Writing About Literature: Origin Stories (English Majors)
It isn't only superheroes that have origin stories. In fact, writers from many periods, working in many genres, have sought to explain and retell the histories that make characters, authors, nations and people (more generally) who they are. In addition to considering the prominence of the origin story in some contemporary pop culture artifacts, we'll read a variety of works that seek to explain how history makes and unmakes personality and identity. Works considered are likely to include William Shakespeare's play, Hamlet, Alison Bechdel's graphic memoir Fun Home, John Milton's epic poem Paradise Lost (selections), lyric poems by Natasha Trethewey, and Yaa Gyasi's novel Homegoing.

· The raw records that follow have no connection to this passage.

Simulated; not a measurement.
{"material": "Nb2CAs", "space_group": "P6_3/mmc (194)", "method": "Plane-wave PAW DFT in our DFT code, on a perfect, fully ordered crystal, which may really be disordered, or stable only at another pressure or temperature. The main method, r²SCAN, relaxed it at 0 K within its space group, and searched its primitive cell for a lower electronic or magnetic state. Its Fermi surface is in r²SCAN, PBEsol, LAK (the meta-GGA of Lebeda, Aschebrock and Kümmel), HSE06 and r²SCAN with spin–orbit coupling, all from that structure and any moments, with no further search. Spin–orbit coupling is left out unless it's named. The interpolated bands were cut into sheets at a row of energies, for a thermal mean at 295 K, and Chambers's formula was summed over the electrons' semiclassical orbits on them, without magnetic breakdown. Except in any section on phonons, the scattering isn't calculated. Every state is assumed to have either the same mean free path λ or the same relaxation time, whose size then cancels from the weak-field Hall coefficient. In r²SCAN with spin–orbit coupling the sheets are the program's coarser ones, since the run with the usual ones failed.", "definitions": "The Hall tensor R is that of E = (R B) × J, and is negative for electrons. Its mean is a third of its trace. The Hall density is 1/|eR|, from that mean, and counts the carriers only for a single round pocket. ρλ is the resistivity times an equal path, and its mean is that of the mean conductivity. The Hall mobility is the size of the mean R over the mean resistivity, so in an anisotropic metal it mixes directions. It's left out where the anisotropy is extreme, or puts it above the mobility for every choice of axes. The ballistic conductance is per area of the named plane. x lies along a, y in the plane of a and b, and z at right angles to both.", "tests": "Our tests, as shares of a Hall tensor's largest component (or of 0.5e-10 m³/C, if that is more), for assumed scattering: in the main method, finer meshes and sheets moved 4,153 metals' tensors at 0 K by a median 0.2%, nine in ten by 1% or less, and the worst by 56%. Coarser sheets, which stand in where the usual ones fail, moved about 60 mostly small cells' at 295 K by a median of under 1% (the larger ones' by under 2%), and by up to 13%, but for 145% in the most anisotropic. In PBEsol, VASP with BoltzTraP2 repeated 128 cells of up to 8 atoms within a median 3% for equal paths and 5% for equal times, though a tenth were over about 20% off, and the worst 74%. The finer settings moved the mean transverse magnetoresistance at 100 T nm by a median 0.3% of itself and up to 10%, and the coarser ones by up to 7%, where it's over 0.001%. HSE06's k-mesh is twice as coarse as the others', and neither it nor the phonons' meshes were tested.", "lab_check": "Our Hall coefficients missed their lab check, which was fixed beforehand for equal paths. In 15 nonmagnetic compounds at room temperature, two of them silicides and none an aluminide, the main method's differed from the measured ones by a median 61%, with one sign wrong, and 5 of 14 elements' signs were wrong too. For equal times the compounds' differed by 56%, with no sign wrong. With the phonons' own scattering they differed by 39%, with no sign wrong, in the 14 that gave a value. Most of the measurements are of films or were read off figures, and three doubtful ones were left out. Other studies of three of our worst misses, which we looked for only afterwards, differ from those used by up to tenfold and lie nearer to ours, so these figures may overstate our errors up to twofold.", "series": ["Crystals in P6_3/mmc with 2 C, 4 Nb and 2 X in the primitive cell: Hall coefficients"], "doubts": ["Some of these results are doubtful; see the notes after them."], "with_the_phonons'_scattering": "Its phonons weren't calculated, so its stability is unchecked too.", "Hall_coefficient_at_295_K_for_assumed_scattering_1e-10_m3_C": {"r²SCAN": {"equal_mean_free_paths": {"field along a": -0.37, "field along c": -1.98, "mean": -0.907}, "equal_relaxation_times": {"field along a": -1.42, "field along c": -1.54, "mean": -1.46}}, "PBEsol": {"equal_mean_free_paths": {"field along a": -0.409, "field along c": -2.1, "mean": -0.973}, "equal_relaxation_times": {"field along a": -1.45, "field along c": -1.6, "mean": -1.5}}, "LAK": {"equal_mean_free_paths": {"field along a": -0.339, "field along c": -1.94, "mean": -0.874}, "equal_relaxation_times": {"field along a": -1.44, "field along c": -1.51, "mean": -1.46}}, "HSE06": {"equal_mean_free_paths": {"field along a": -0.214, "field along c": -1.89, "mean": -0.772}, "equal_relaxation_times": {"field along a": -1.29, "field along c": -1.4, "mean": -1.33}}, "r²SCAN with spin–orbit coupling": {"equal_mean_free_paths": {"field along a": -0.582, "field along c": -1.58, "mean": -0.915}, "equal_relaxation_times": {"field along a": -1.62, "field along c": -1.3, "mean": -1.51}}}, "its_mean_for_equal_paths": {"sign": "All 5 methods with a value have it negative, though they share that assumption.", "range_across_methods_1e-10_m3_C": 0.201, "as_percent_of_their_mean_size": 23.0}, "from_that_mean": {"r²SCAN": {"sign": "as of electrons", "Hall_density_1e22_per_cm3": 6.88, "Hall_density_per_atom": 0.99, "Hall_mobility_for_each_nm_of_path_cm2_V_s": 0.716}, "PBEsol": {"sign": "as of electrons", "Hall_density_1e22_per_cm3": 6.41, "Hall_density_per_atom": 0.922, "Hall_mobility_for_each_nm_of_path_cm2_V_s": 0.777}, "LAK": {"sign": "as of electrons", "Hall_density_1e22_per_cm3": 7.14, "Hall_density_per_atom": 1.03, "Hall_mobility_for_each_nm_of_path_cm2_V_s": 0.685}, "HSE06": {"sign": "as of electrons", "Hall_density_1e22_per_cm3": 8.08, "Hall_density_per_atom": 1.16, "Hall_mobility_for_each_nm_of_path_cm2_V_s": 0.598}, "r²SCAN with spin–orbit coupling": {"sign": "as of electrons", "Hall_density_1e22_per_cm3": 6.82, "Hall_density_per_atom": 0.981, "Hall_mobility_for_each_nm_of_path_cm2_V_s": 0.714}}, "by_band_in_r²SCAN_for_equal_paths": {"about": "The bands near the Fermi level, upwards in energy, but for those with next to no part. Two that a screw axis sticks together on a face of the zone count as one.", "bands": [{"percent_of_the_conductivity": 96.3, "part_of_the_mean_Hall_coefficient_1e-10_m3_C": -0.375}, {"percent_of_the_conductivity": 3.7, "part_of_the_mean_Hall_coefficient_1e-10_m3_C": -0.532}]}, "magnetoresistance": {"about": "The rise of the resistivity in a field, in % and to no finer than 0.001, for equal paths. It depends only on the field times the path. A mean is over fields and currents along x, y and z. These values have no lab check.", "transverse_mean": {"r²SCAN": {"100 T nm": 0.76, "1000 T nm": 27.0}, "PBEsol": {"100 T nm": 0.78, "1000 T nm": 27.0}, "LAK": {"100 T nm": 0.78, "1000 T nm": 26.0}, "HSE06": {"100 T nm": 0.77, "1000 T nm": 26.0}, "r²SCAN with spin–orbit coupling": {"100 T nm": 1.3, "1000 T nm": 37.0}}, "longitudinal_mean": {"r²SCAN": {"100 T nm": 0.48, "1000 T nm": 14.0}, "PBEsol": {"100 T nm": 0.48, "1000 T nm": 14.0}, "LAK": {"100 T nm": 0.49, "1000 T nm": 14.0}, "HSE06": {"100 T nm": 0.49, "1000 T nm": 14.0}, "r²SCAN with spin–orbit coupling": {"100 T nm": 0.42, "1000 T nm": 12.0}}, "in_r²SCAN_at_100_T_nm": {"field along x": {"current along x": 0.57, "current along y": 1.0, "current along z": 0.58}, "field along y": {"current along x": 1.0, "current along y": 0.62, "current along z": 0.59}, "field along z": {"current along x": 0.68, "current along y": 0.68, "current along z": 0.24}}}, "Fermi_surface": {"r²SCAN": {"rho_lambda_1e-16_ohm_m2": {"along a": 13.8, "along c": 10.8, "mean": 12.7}, "mean_speed_1e5_m_s": 6.78, "ballistic_conductance_1e15_S_m2": {"(0001)": 0.644, "(10-10)": 0.556, "(11-20)": 0.558, "(10-11)": 0.566}}, "PBEsol": {"rho_lambda_1e-16_ohm_m2": {"along a": 13.7, "along c": 10.7, "mean": 12.5}, "mean_speed_1e5_m_s": 6.46, "ballistic_conductance_1e15_S_m2": {"(0001)": 0.654, "(10-10)": 0.562, "(11-20)": 0.565, "(10-11)": 0.572}}, "LAK": {"rho_lambda_1e-16_ohm_m2": {"along a": 14.0, "along c": 10.8, "mean": 12.8}, "mean_speed_1e5_m_s": 6.81, "ballistic_conductance_1e15_S_m2": {"(0001)": 0.643, "(10-10)": 0.55, "(11-20)": 0.551, "(10-11)": 0.56}}, "HSE06": {"rho_lambda_1e-16_ohm_m2": {"along a": 14.1, "along c": 11.1, "mean": 12.9}, "mean_speed_1e5_m_s": 7.76, "ballistic_conductance_1e15_S_m2": {"(0001)": 0.629, "(10-10)": 0.546, "(11-20)": 0.547, "(10-11)": 0.556}}, "r²SCAN with spin–orbit coupling": {"rho_lambda_1e-16_ohm_m2": {"along a": 13.9, "along c": 11.1, "mean": 12.8}, "mean_speed_1e5_m_s": 6.7, "ballistic_conductance_1e15_S_m2": {"(0001)": 0.626, "(10-10)": 0.551, "(11-20)": 0.553, "(10-11)": 0.561}}}, "at_0_K": {"Hall_coefficient_1e-10_m3_C": {"r²SCAN": {"equal_mean_free_paths": {"field along a": -0.358, "field along c": -1.95, "mean": -0.89}, "equal_relaxation_times": {"field along a": -1.43, "field along c": -1.54, "mean": -1.47}}}, "largest_change_of_a_component_with_finer_meshes_and_sheets_in_r²SCAN": {"equal_mean_free_paths": {"1e-10_m3_C": 0.002, "percent_of_the_largest_component": 0.1}, "equal_relaxation_times": {"1e-10_m3_C": 0.004, "percent_of_the_largest_component": 0.2}}}, "second_code": {"method": "VASP 6.6.1's PBEsol bands on the same structure, interpolated by BoltzTraP2 and summed at 295 K by our own code. That interpolation converges slowly where bands cross, so its values on a coarser mesh are given too.", "Hall_coefficient_1e-10_m3_C_from_3267_distinct_k_points": {"equal_mean_free_paths": {"field along a": -0.57, "field along c": -1.76, "mean": -0.966}, "equal_relaxation_times": {"field along a": -1.61, "field along c": -1.42, "mean": -1.55}}, "Hall_coefficient_1e-10_m3_C_from_1456_distinct_k_points": {"equal_mean_free_paths": {"field along a": -0.649, "field along c": -1.58, "mean": -0.959}, "equal_relaxation_times": {"field along a": -1.6, "field along c": -1.41, "mean": -1.54}}, "largest_difference_from_dft's_PBEsol_as_percent_of_its_largest_component": {"equal_mean_free_paths": 16.0, "equal_relaxation_times": 11.0}}, "copper_calculated_likewise": {"Hall_coefficient_at_295_K_1e-10_m3_C": {"with_the_phonons'_scattering": {"r²SCAN": -0.399, "PBEsol": -0.389, "RPBE": -0.477}, "equal_mean_free_paths": {"r²SCAN": -0.357, "PBEsol": -0.358, "LAK": -0.35, "HSE06": -0.375}, "equal_relaxation_times": {"r²SCAN": -0.452, "PBEsol": -0.453, "LAK": -0.444, "HSE06": -0.472}}, "transverse_magnetoresistance_at_100_T_nm_percent": {"r²SCAN": 0.027, "PBEsol": 0.027, "LAK": 0.027, "HSE06": 0.028}}, "structure_in_r²SCAN": {"conventional_cell": {"lengths_A": [3.3427, 3.3427, 11.8836], "angles_deg": [90.0, 90.0, 120.0]}, "primitive_vectors_A": [[3.3427, 0.0, 0.0], [-1.6714, 2.8949, 0.0], [0.0, 0.0, 11.8836]], "fractional_sites": [["Nb", 0.3333, 0.6667, 0.5943], ["Nb", 0.6667, 0.3333, 0.0943], ["Nb", 0.6667, 0.3333, 0.4057], ["Nb", 0.3333, 0.6667, 0.9057], ["C", 0.0, 0.0, 0.0], ["C", 0.0, 0.0, 0.5], ["As", 0.3333, 0.6667, 0.25], ["As", 0.6667, 0.3333, 0.75]]}, "notes_on_the_results": {"doubts": ["In HSE06 the program warned of a possible lower state, with a gap or unpaired spins, though true metals can get that warning too. None was searched for."]}, "run_times": ["r²SCAN relaxation of the crystal, with a search for lower electronic states, in our DFT code (8 atoms): 218 s on 32 vCPUs (Intel Xeon).", "r²SCAN Fermi sheets at 295 K, with their orbits in a magnetic field, in our DFT code (8 atoms): 164 s on 16 vCPUs (AMD EPYC 9755).", "r²SCAN Fermi sheets at 0 K, with their orbits in a magnetic field, in our DFT code, 2 runs (8 atoms): 19 to 26 s each on 16 vCPUs (AMD EPYC 9R45, Intel Xeon).", "PBEsol Fermi sheets at 295 K, with their orbits in a magnetic field, in our DFT code (8 atoms): 60 s on 16 vCPUs (AMD EPYC).", "LAK Fermi sheets at 295 K, with their orbits in a magnetic field, in our DFT code (8 atoms): 113 s on 16 vCPUs (Intel Xeon).", "HSE06 Fermi sheets at 295 K, with their orbits in a magnetic field, in our DFT code (8 atoms): 133 s on 16 vCPUs (AMD EPYC 9755).", "Fermi sheets and their orbits in our DFT code, with no result as it ran out of memory: 327 s on 16 vCPUs (AMD EPYC 9755).", "r²SCAN with spin–orbit coupling Fermi sheets at 295 K, with their orbits in a magnetic field, in our DFT code (8 atoms): 95 s on 16 vCPUs (Intel Xeon)."]}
solid Al2O3 favoured; the co-reactant by itself, from the clean face, goes on depositing its own metal"}, "°C": [100, 150, 200, 250, 300, 350, 400], "Ru in a cycle": [0.011, 0, 0, 0, 0.0055, 0, 0], "Al in a cycle": [0, 0, 0, 0, -0.022, 0, 0], "Ru from the precursor alone": [0, 0.014, 0, 0, 0, 0.016, 0], "atoms from Al(CH3)3 alone, in one dose after a long one on the clean face": [0, 0, 0.0086, 0, 0.0085, 0.28, 2.8], "still_changing_in_the_last_cycle": "100, 300 to 325 and 575 to 650 °C", "at_400_°C_where_the_cycles_give_no_growth": {"left_on_each_nm2": {"O*": 23, "AlO*": 5.5}, "most_limiting_step": "OH* + H* → H2O*, in the dose and purge of H2. Its barrier on the bare face is 1.50 eV. Made ten times faster both ways, it raises the growth a few cycles later from 5.4e-05 to 0.0034, the most of 2 tried that pile up no residue. Over the last 20 of 200 more cycles the mean growth is 0.0034 with that haste, and 3.8e-05 without."}}, "RPBE": {"outcomes": {"50 to 375 °C": "no growth of RuAl, with solid Al2O3 favoured", "400 to 550 °C": "no growth of RuAl, with solid Al2O3 favoured; the co-reactant by itself, from the clean face, goes on depositing its own metal", "575 to 600 °C": "self-limited growth, off the film's composition, with solid Al2O3 favoured", "625 to 650 °C": "self-limited growth, off the film's composition"}, "°C": [100, 150, 200, 250, 300, 350, 400], "Ru in a cycle": [0, 0, 0, 0, 0, 0, 0], "Al in a cycle": [0, 0, 0, 0, -0.028, -0.013, 0], "Ru from the precursor alone": [0, 0, 0, 0, 0, 0, 0], "atoms from Al(CH3)3 alone, in one dose after a long one on the clean face": [0, 0, 0, 0.021, 0.059, 0.11, 0.18], "still_changing_in_the_last_cycle": "275 to 350 °C", "at_400_°C_where_the_cycles_give_no_growth": {"left_on_each_nm2": {"O*": 23, "AlO*": 4.4}, "most_limiting_step": "None was confirmed. Making OH* + H* → H2O* ten times faster both ways raises the growth a few cycles later from -2e-08 to 3.1e-05, the most of 13 tried that pile up no residue, but that gain fades. Over the last 20 of 200 more cycles the mean growth is about 0 with that haste, and about 0 without. No other step was followed so long."}}, "rev-vdW-DF2, if every adsorbate crowds every other": {"50 to 325 °C": "no growth of RuAl, with solid Al2O3 favoured", "350 °C": "no growth of RuAl, with solid Al2O3 favoured; the co-reactant by itself, from the clean face, goes on depositing its own metal", "375 to 425 °C": "no growth of RuAl, with solid Al2O3 favoured", "450 to 650 °C": "no growth of RuAl, with solid Al2O3 favoured; the co-reactant by itself, from the clean face, goes on depositing its own metal"}}, "one_simulated_cycle": {"about": "Cycle 100 of rev-vdW-DF2's simulation at 400 °C, on each nm². Only the largest amounts are given.", "doses": [{"dose": "RuO4", "gases_given_off_less_taken_up": {"RuO4(g)": -0.026, "RuO3(g)": 0.018}, "left_after_its_purge": {"O*": 23, "AlO*": 4.7}, "change_in_solids": {"Ru(s)": 0.06, "RuAl(s)": -0.052}}, {"dose": "Al(CH3)3", "gases_given_off_less_taken_up": {}, "left_after_its_purge": {"O*": 23, "AlO*": 4.7}, "change_in_solids": {}}, {"dose": "H2", "gases_given_off_less_taken_up": {"H2(g)": -0.053, "H2O(g)": 0.053}, "left_after_its_purge": {"O*": 23, "AlO*": 4.7}, "change_in_solids": {"Ru(s)": -0.052, "RuAl(s)": 0.052}}]}, "simulated_window_up_to_400_°C": {"rev-vdW-DF2": "none", "r²SCAN+rVV10": "none", "optB88-vdW": "none", "RPBE": "none", "agreement": "No functional has one.", "rev-vdW-DF2, if every adsorbate crowds every other": "none"}}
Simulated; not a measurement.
{"fragment": "AlClI2", "formula": "AlClI2", "face": "NiAl(110)", "about": "Part of a network of reactions for the thermal atomic layer deposition of NiAl on itself. The slab was cut from the crystal at rev-vdW-DF2's lattice (a = 2.881 Å), and is 6.2 Å thick, with its lowest 50% of atoms held and Al and Ni outermost. In rev-vdW-DF2 it had the lowest surface energy of 8 endings of 5 low-index faces that aren't polar, each in its smallest cell, at chemical potentials midway between those of the film's equilibria with its two neighbouring solids. In rev-vdW-DF2's tests of this slab with Cl, CO and an adatom, a finer k-mesh than the energies' moved an energy of adsorption by up to 0.02 eV (1.2%), a wider cell (where the site was the same) by 0.01 eV (1.1%), and more held layers by 0.04 eV (2.9%), where the percentages are of those energies' mean size.", "method": "Plane-wave PAW DFT. rev-vdW-DF2 made the structures and vibrations, from starts that learned potentials proposed, and r²SCAN+rVV10, optB88-vdW and RPBE are single points on those structures. optB88-vdW is close kin to rev-vdW-DF2, so their agreement shows little, and RPBE has no dispersion, so it binds large fragments too weakly. A star marks what is adsorbed. Each fragment is alone in its cell on a clean face, where a film that grows is crowded and rough. Energies are electronic, with no zero-point energy unless they say so. The slab is Al32Ni32, with its lowest 32 atoms held, in a cell of 0.94 nm² by 22.5 Å, with a dipole correction. Its k-mesh is 2×2 shifted for structures and 3×3 for energies, which are extrapolated from a Gaussian smearing of 0.2 eV. Each energy had a search for lower electronic states. rev-vdW-DF2's also tested for a magnet, and the other methods have spin only where it found one. Free molecules and solids were relaxed in rev-vdW-DF2 too, in cells and meshes of their own, and each method has one cutoff for them and the slab. Atoms count as bonded within 1.22 times the sum of their covalent radii plus 0.1 Å, and hollows of different stacking aren't told apart.", "search": "The learned potential PET-MAD relaxed 112 starts, which were made by docking it at random sites. It then tried 64 changes to the lowest. Another learned potential relaxed 144 more starts. DFT relaxed 6 of the proposed structures.", "known_errors": ["Against 9 binding energies of H, O and small molecules on Ru, Rh and Ir, derived from measurements, the mean absolute error was 0.33 eV (29% of the mean size) in rev-vdW-DF2, 0.49 (43%) in r²SCAN+rVV10, 0.33 (29%) in optB88-vdW and 0.29 (25%) in RPBE. In rev-vdW-DF2, all of them were too strong. RPBE's error is mostly that of NH₃ and two alkanes, which it binds too weakly or not at all. In rev-vdW-DF2, 7 differences between them of over 0.2 eV (0.61 on average) were 25% off, and 100% had the right sign. So rev-vdW-DF2 missed our pass mark (0.2 eV and 25%, with differences under 50% off and 85% right in sign). Trends between faces are barely tested. No measured case had a halogen, a precursor or a large ligand, or was on Mo or a compound.", "In all 26 whole reactions that were checked against tabulated enthalpies (of metal halides, carbonyls and RuO₄), all four methods put the way from the gaseous precursor to the film too far uphill, by a mean 1.6 to 1.9 eV a molecule (47% to 57% of the mean size). Their spread doesn't show this error, and how it's shared among the steps is unknown.", "A random 75 early fragments were searched again, about three times as hard and from another seed. In rev-vdW-DF2 that found a state over 0.1 eV lower (3% of a mean formation energy) in 6 of them, by at most 0.8 eV. The larger ones among them had had about 50 to 65 starts on PET-MAD, where later ones have 112."], "first_starts_that_became_something_else_on_PET-MAD": {"AlClI* + I*": 50, "AlCl* + 2 I*": 5, "AlI* + Cl* + I*": 2, "AlI2* + Cl*": 2}, "adsorption_energy_eV": {"reaction": "AlClI2(g) → AlClI2*", "rev-vdW-DF2": -1.94, "r²SCAN+rVV10": -2.09, "optB88-vdW": -1.94, "RPBE": -0.8, "range": "1.29 eV, 76% of their mean size (0.15 eV without RPBE)", "signs": "agree"}, "formation_energy_eV": {"reaction": "Al(solid) + HCl(g) + 2 HI(g) → AlClI2* + 1.5 H2(g)", "rev-vdW-DF2": -4.74, "r²SCAN+rVV10": -5.01, "optB88-vdW": -5.0, "RPBE": -3.54, "range": "1.47 eV, 32% of their mean size (0.27 eV without RPBE)", "signs": "agree"}, "desorption": {"about": "Whole, by detailed balance with an ideal gas, assuming that every collision sticks with no barrier, on 15 sites a nm². It may react sooner. The adsorbate's atoms vibrate harmonically on a rigid slab, with imaginary modes and those under 50 cm⁻¹ raised to that, which understates the entropy of what is loosely bound.", "°C": [200, 300, 400], "rev-vdW-DF2_zero_point_change_on_adsorbing_eV": 0.01, "free_energy_of_adsorption_at_10_Pa_eV": {"rev-vdW-DF2": [-0.6, -0.34, -0.08], "r²SCAN+rVV10": [-0.75, -0.49, -0.23], "optB88-vdW": [-0.61, -0.34, -0.08], "RPBE": [0.54, 0.8, 1.06]}, "log10_rate_constant_per_s": {"rev-vdW-DF2": [-2.8, 0.6, 3.0], "r²SCAN+rVV10": [-4.4, -0.7, 1.9], "optB88-vdW": [-2.8, 0.6, 3.0], "RPBE": [9.4, 10.7, 11.6], "range": [13.8, 11.4, 9.7], "range_without_RPBE": [1.6, 1.3, 1.1]}}, "in_rev-vdW-DF2": {"bonded": "Al to 2 Al and 1 Ni; Cl to 1 Al; I to 1 Al; I to 1 Ni", "bonds_to_the_slab_Å": {"Al1–Ni(s)": [2.3], "Al1–Al(s)": [3.06, 3.13], "Cl2–Al(s)": [2.78], "I3–Al(s)": [3.08], "I4–Ni(s)": [2.81]}, "own_bonds_Å": {"Al1–Cl2": 2.2, "Al1–I3": 2.6, "Al1–I4": 2.69}, "bader_charge_e": -0.03, "bader_charges_e": {"Al1": 2.01, "Cl2": -0.83, "I3": -0.67, "I4": -0.54}, "work_function_eV": {"clean": 4.89, "with_it": 5.04}, "d_band_centre_of_the_bonded_atoms_when_clean_eV": -1.53, "largest_move_of_a_slab_atom_Å": 0.13, "wavenumbers_cm-1": "18 22 31 42 52 73 83 92 151 245 316 416", "poses_and_their_eV_above_it_on_the_structures_mesh": [["Al to 2 Al and 1 Ni; Cl to 1 Al; I to 1 Al; I to 1 Ni", 0.0], ["Al to 1 Al and 1 Ni; I to 1 Al and 1 Ni; I to 1 Ni", 0.03], ["Al to 1 Al and 1 Ni; I to 1 Ni; I to 1 Al and 1 Ni", 0.03]], "structure_Å": "Al1 0.00 0.00 2.05; Cl2 0.90 -1.84 2.87; I3 -2.32 0.37 3.17; I4 1.58 2.08 2.72; Al(s) -2.44 0.20 0.10; Al(s) 0.93 -2.18 0.11; Ni(s) 0.04 0.14 -0.24; Ni(s) 1.75 2.55 -0.05"}, "doubts": ["Some of these results are doubtful; see the notes after them."], "notes_on_the_results": {"doubts": ["It has a pose 0.20 eV lower in rev-vdW-DF2 that counts as broken, though its Al–I distance is only 3.44 Å, so its energy depends on where a bond is taken to end.", "In DFT 2 of its 6 starts didn't stay whole, and the lowest of those became AlClI* + I*, so this minimum may be a high and short-lived one, whose energy is no guide to how strongly the face binds it."]}, "run_times": ["a search for a fragment's poses with the learned potential PET-MAD (68 atoms): 359 s on 16 vCPUs (AMD EPYC).", "relaxations with a learned potential, and not DFT (68 atoms): 16 s on one shared H100.", "rev-vdW-DF2 relaxation of a slab, 7 runs (64 to 68 atoms): 23 to 147 s each on 16 vCPUs (AMD EPYC).", "rev-vdW-DF2 single point on a slab, with a search for lower electronic states, 4 runs (64 to 68 atoms): 11 to 331 s each on 16 vCPUs (AMD EPYC).", "r²SCAN+rVV10 single point on a slab, with a search for lower electronic states, 2 runs (64 to 68 atoms): 71 to 135 s each on 16 vCPUs (AMD EPYC).", "optB88-vdW single point on a slab, with a search for lower electronic states, 2 runs (64 to 68 atoms): 18 to 36 s each on 16 vCPUs (AMD EPYC).", "RPBE single point on a slab, with a search for lower electronic states, 2 runs (64 to 68 atoms): 17 to 31 s each on 16 vCPUs (AMD EPYC).", "rev-vdW-DF2 force constants of an adsorbate by finite differences in the DFT code (68 atoms): 282 s on 16 vCPUs (AMD EPYC)."]}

Another important part of English 2100 is to become familiar with a range of critical and theoretical approaches scholars might use to analyze a text. By comparing several theoretical approaches (such as New Criticism, feminism, postcolonial criticism, African American criticism and LGBTQ criticism) you will be able to see how your view of a text depends on the questions you ask about it. We will also highlight the historical relationship among literary criticism, social history and activism.
Over the course of the semester, you will practice the skills necessary to write and revise a critical literary analysis paper. By participating in this process, you will become not only a reader, but a scholar and interpreter of literature by the end of this class!